Tuesday, May 4, 2021

remembering the cold war

I was reading historical accounts of the earlier decades of the Cold War, and remembering what it was like to live through it.

We really did have drills at school in which we huddled on the floor underneath our desks for a specified period, 60 or 90 seconds, while our teacher patrolled the room to ensure we were doing it properly. I doubt that, as a small child, I really understood what it was for, but in retrospect to protect yourself from the Bomb that way seems pathetic. I suspect it was drills of that sort which generated the exchange in The Hitchhiker's Guide to the Galaxy,
'I thought,' he said 'that if the world was going to end we were meant to lie down or put a paper bag over our head or something.'
'If you like, yes,' said Ford.
'Will that help?' asked the barman.
'No,' said Ford.
Of course, what we were afraid of, that might bring these bombs, was Communism. So what was Communism, and why was it bad?

We were told that Communism imposed totalitarian control over life, and that specifically it was a politico-economic system that abolished private property.

This was perhaps a misleading way of explaining it to a small child. I knew that our house was my parents' property, but the only form of private property I was actually familiar with was my own, which consisted of my clothes, and my toys and books.
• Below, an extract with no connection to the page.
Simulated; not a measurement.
{"formula": "TlAgNpBr6", "space_group": "P-31c", "property": "relaxed structure and formation energy", "method": {"name": "r²SCAN+U (U = 1 eV on Np)", "program": "dft", "known_error": "On 18 oxides and halides of Np and Pu in our tests, each left out of the fit of its elements' energies, it missed measured formation enthalpies by 0.04 eV per atom on average, but, partly against estimated enthalpies, it put some halides 0.05 to 0.27 too low."}, "notes": ["A learned potential took the relaxation's first steps, and DFT finished it. No distortion of lower symmetry was looked for, except any that an order of spins or orbitals brings, so the crystal may be unstable against one.", "The values with spin–orbit coupling rest on a further run, with no atom moved and the spins started along c. All the others leave it out.", "The hull is built from a list of measured and predicted phases of these elements, in the same method. Most of those were relaxed by a learned potential and then loosely by DFT, which in a few left the potential's cell as it was.", "The energies of the metals with a U, and of O₂, F₂ and Cl₂, each have a shift that is fitted to measured formation enthalpies.", "In our tests on halides, partly against estimated enthalpies, the method favoured trivalent Np too much, by up to 0.25 eV per atom, which bears on the energy above the hull.", "The formation energy is relative to hcp Tl, fcc Ag, Np's fitted energy and solid Br₂.", "Our list of phases has no other structure of this formula, so none was compared.", "The moments on neptunium are the spins alone, without the orbital moment, which opposes the spin and is usually as large or larger. The real moments on neptunium, and their order, may be quite different, or they may vanish.", "Neptunium has no stable isotope, so this crystal is radioactive.", "The formation energy isn't corrected for spin–orbit coupling.", "In our tests on NpO₂ and PuO₂, the gap in r²SCAN+U was 0.9 to 1.4 eV too narrow (against the measured gaps in McCleskey et al., J. Appl. Phys. 113, 013515, 2013).", "r²SCAN+U can choose the wrong magnetic order, or give one to a crystal that really has none."], "caution": "Some of these results are doubtful; see the notes after them.", "structure": {"cell": {"a": 7.226, "c": 14.606}, "sites": [["Tl", "2b", 0, 0, 0], ["Ag", "2c", "1/3", "2/3", 0.25], ["Np", "2d", "2/3", "1/3", 0.25], ["Br", "12i", 0.0106, 0.3653, 0.6386]], "relaxed_in": "r²SCAN+U (U = 1 eV on Np)", "before_relaxation": {"source": "a calculated one from the Alexandria database", "space_group": "P-31c", "cell": {"a": 7.294, "c": 14.689}, "sites": [["Tl", "2b", 0, 0, 0], ["Ag", "2c", "1/3", "2/3", 0.25], ["Np", "2d", "2/3", "1/3", 0.25], ["Br", "12i", 0.0128, 0.3679, 0.6389]]}}, "values": {"formation_energy_eV_per_atom": -1.234, "energy_above_hull_meV_per_atom": 15, "band_gap_eV": 1.19, "gap_is_direct": true, "least_direct_gap_eV": 1.19, "density_g_per_cm3": 5.17, "volume_Å3_per_atom": 36.69, "magnetic_order": "ferromagnetic", "kind_of_order_is_decided_in_this_method": false, "net_moment_μB_per_formula_unit": 3.0, "band_gap_with_spin_orbit_eV": 1.14, "dimensions_of_bonding": 3, "is_polar": false, "nearest_neighbours_Å": {"Np–Br": 2.78, "Ag–Br": 2.88, "Tl–Br": 3.3}, "neighbours": {"Tl": "6 Br at 3.30 Å [TlBr₆ octahedron, angles 86 to 94°]", "Ag": "6 Br at 2.88 Å [AgBr₆ octahedron, angles 83 to 95°]", "Np": "6 Br at 2.78 Å [NpBr₆ octahedron, angles 87 to 95°]", "Br": "1 Np at 2.78 Å, 1 Ag at 2.88 Å and 1 Tl at 3.30 Å"}, "lowest_mixture_of_other_formulas": [{"formula": "Ag2NpBr6", "space_group": "R-3", "share_of_atoms": 0.5, "formation_energy_eV_per_atom": -1.106, "structure_is_from": "Alexandria"}, {"formula": "Tl2NpBr6", "space_group": "P2_1/c", "share_of_atoms": 0.5, "formation_energy_eV_per_atom": -1.392, "structure_is_from": "Alexandria"}], "energy_above_that_mixture_meV_per_atom": 15}, "notes_on_the_results": {"notes": ["Through its 6 Br, Tl shares corners with 6 Ag and 6 Np. Through its 6 Br, Ag shares edges with 3 Np, and corners with 6 Tl. Through its 6 Br, Np shares edges with 3 Ag, and corners with 6 Tl.", "The magnetic order is undecided, since the lowest states are too close to rank with confidence. The spins lie 7.2 Å or more apart and hardly couple, so they would be paramagnetic at all but the lowest temperatures.", "Occupations of the f shells' natural orbitals, out of 1 for each spin, with U = 1 eV on Np: Np, majority 1.00 × 3, 0.17 × 3, 0.00 and minority 0.09 × 3, 0.03 × 2, 0.02, 0.00. These 5f orbitals are found without spin–orbit coupling, which would mix them, so the real states are combinations of them.", "The electrons with a U may settle in several states, and this is the lowest that a search found in this cell.", "The band gap is direct, at a point near k = (0.33, 0.33, 0.44). Both edges of the gap belong to the majority spin. Here k is in the reciprocal axes of the conventional cell."]}, "run_times": {"relaxation_and_ground_state": ["The learned potential PET-OMat, first guess at the structure, which DFT may not use (18 atoms): 8 s on 4 vCPUs (AMD EPYC).", "r²SCAN+U single point, 6 runs (18 atoms, spin-polarised): from 25 s (12 k-points, light settings) to 1.7 min (32 k-points) on 4 vCPUs (Intel Xeon), summing to 5.5 min.", "r²SCAN+U single point, 4 runs (36 atoms, 16 k-points, spin-polarised, light settings): 22 to 72 s each on 16 vCPUs, summing to 3.0 min.", "r²SCAN+U search for the lowest filling of the orbitals, 2 runs (18 atoms, 4 k-points, spin-polarised, light settings): 18 to 33 s each on 4 vCPUs (Intel Xeon).", "r²SCAN+U relaxation, 3 runs (18 atoms, spin-polarised): from 79 s (75 k-points, 2 steps) to 2.7 min (32 k-points, 8 steps) on 16 vCPUs (Intel Xeon), summing to 5.9 min.", "r²SCAN+U single point with band energies, 3 runs (18 atoms, spin-polarised): from 26 s (12 k-points, bands at 13 k-points) to 53 s (75 k-points, bands at 29 k-points) on 16 vCPUs, summing to 2.1 min.", "r²SCAN+U+SOC single point with band energies (18 atoms, 12 k-points, bands at 13 k-points): 4.1 min on 16 vCPUs (Intel Xeon).", "Together these used 4.5 vCPU-hours."]}}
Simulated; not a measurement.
{"formula": "MgZnTe2", "space_group": "P-4m2", "property": "point defect", "of": {"defect": "Tb on Zn's site"}, "method": {"name": "HSE06 supercell at one k-point, with the atoms held where r²SCAN+rVV10 left them after a search in PBEsol, and corrected for its size, with the 4f electrons of Tb held in the core, as many as Tb³⁺ has", "program": "VASP 6.6.1, with our DFT code for the band gap and the permittivities, and pydefect 0.10.1 for the correction", "known_error": "This sort of defect wasn't checked systematically, but donors' levels deeper than 0.1 eV were 0.3 eV from measured ones on average, and anion vacancies' 0.5 eV; any level at which the 4f shell of Tb gains or loses an electron is missing, and so is any charge that needs one."}, "notes": ["Charges from +1 to −1 were calculated, in a supercell of 48 atoms whose images lie 11.7 Å apart. There, at one mean-value k-point, away from Γ, VASP relaxed eleven defect structures with PBEsol, and then, with r²SCAN+rVV10, the best at each charge that the defect held. A relaxation stops, often at its first step in the second functional, once it is predicted to gain under 4 meV more in the first or 8 meV in the second, and that gain is counted. One that runs out of steps may have up to 50 meV left. The size correction (after Kumagai and Oba) uses a static permittivity of 8.6 to 8.8 by axis.", "Only the nearest neighbours are listed, so longer bonds may be left out.", "The remaining notes are on the crystal's structure and ground state.", "The gap in r²SCAN+rVV10 is typically 20 to 30% too narrow, by our tests.", "With spin–orbit coupling a gap in r²SCAN+rVV10 is usually too narrow, so it needn't be nearer the real one than the gap without."], "caution": "Some of these results are doubtful; see the notes after them.", "values": {"host_band_gap_eV": 2.54, "stable_charges": [1, 0], "further_charges_may_be_stable": true, "transition_levels": [{"charges": "+1/0", "above_valence_band_eV": 2.5, "below_conduction_band_eV": 0.05}]}, "structure": {"cell": {"a": 4.409, "c": 6.319}, "sites": [["Mg", "1a", 0, 0, 0], ["Zn", "1c", 0.5, 0.5, 0.5], ["Te", "2g", 0, 0.5, 0.2651]], "relaxed_in": "r²SCAN+rVV10", "starting_structure": "a calculated one, made by putting other elements into a structure from the Materials Project or the Crystallography Open Database and relaxing it with the learned potential PET-OMat"}, "ground_state": {"method": "r²SCAN+rVV10", "program": "our DFT code", "energy_above_hull_meV_per_atom": 21, "magnetic_order": "none"}, "notes_on_the_results": {"notes": ["VASP then ran HSE06 on four of the defect's structures and on the perfect cell, with the atoms held. Those are the states that were stable in r²SCAN or might become so, and the hybrid hasn't tested any other charge. The valence-band top is the perfect cell's highest level, moved by r²SCAN's step from its k-point to the true top, and the gap of 2.5 eV is HSE06's by our DFT code. These values leave out spin–orbit coupling, which narrows the ground state's gap by 0.26 eV.", "As the Fermi level rises through the gap, the defect's charge goes from +1 to 0. (+1/0) lies 2.50 eV above the valence-band top and 0.05 eV below the conduction-band bottom. No negative state was found to be stable in the gap (but no starting structure put a second electron into the first one's distortion).", "Counting from the valence-band top, the study from r²SCAN+rVV10's energies, in the same gap, has (+1/0) at 2.32 eV. That study's energy at a charge of 0 isn't plain r²SCAN's, whose self-interaction tends to spread a carrier. The trapped electron's energy is taken from its orbital, as calculated in the same structure without that carrier.", "At a charge of +1, it has 4 Te at 2.93 Å, where Zn had 4 Te at 2.66 Å. At a charge of 0, with one unpaired electron and 72% of the atoms' spin on one Tb, it has 4 Te at 2.93 to 2.96 Å, where Zn had 4 Te at 2.66 Å.", "The 4f electrons of Tb are held in the core, so any band edge, level or trapping that they would bring is left out. At a charge of −1 the extra electrons spread widely from each of the search's usual starting structures that settled in PBEsol, whose conduction band lies too low. So three distorted starting structures were relaxed again at a k-point where that band lies 0.39 eV higher. The lowest structure that kept those electrons localised was relaxed in r²SCAN+rVV10 at the usual k-point, and kept them there too.", "HSE06 often makes so wide a gap too narrow, by a few tenths of an eV or, in the widest, by over 2 eV, so levels may lie further from one edge or both than is given, and one just inside the true gap may be missed.", "The remaining notes are on the crystal's structure and ground state.", "Another structure of this formula, one from Alexandria in space group I-42d, lies 6 meV per atom below the crystal."]}, "run_times": {"this_property": ["Our DFT code, r²SCAN single point, 2 runs (4 atoms): 5 s (72 k-points) and 7 s (294 k-points) on 4 vCPUs (AMD EPYC).", "Our DFT code, r²SCAN single point with band energies, 2 runs (4 atoms, 72 k-points): 5 s (bands at 10 k-points) and 9 s (bands at 63 k-points) on 4 vCPUs (AMD EPYC).", "Our DFT code, HSE06 single point with band energies (4 atoms, 72 k-points, bands at 2 k-points): 29 s on 16 vCPUs (AMD EPYC).", "Our DFT code, r²SCAN single point with band energies (4 atoms, 245 k-points, bands at 4 k-points): 4 s on 4 vCPUs (Intel Xeon 6975P-C).", "Our DFT code, r²SCAN DFPT Γ-point phonons, permittivity and Born charges with their ground state (4 atoms, 108 k-points, 256-point k-mesh for the density and further k-points of its own for the field's response): 42 s on 4 vCPUs (Intel Xeon 6975P-C).", "pydefect, finite-size charge corrections, 19 runs: 2 to 3 s each on 4 vCPUs (AMD EPYC), summing to 50 s.", "Its runs, timed or not, include those on the perfect crystal, and the semilocal search for the defect's structures."]}}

If Communism abolished private property, it therefore seemed to me that, under it, I would have to live in some sort of dormitory with strange boys, and we would get all our clothes out of a communal drawer. Yech!

I had never had to share my clothes - as the oldest child in the family, I never even wore hand-me-downs, though my brothers did - but I had lived, at camp, in dormitories with strange boys, an experience I found utterly unappealing. So I was firmly anti-Communist.

Which reminds me that I had read somewhere that Barry Goldwater supported making school year-round. I was 7 years old, so that was enough that I was opposed to Barry Goldwater too.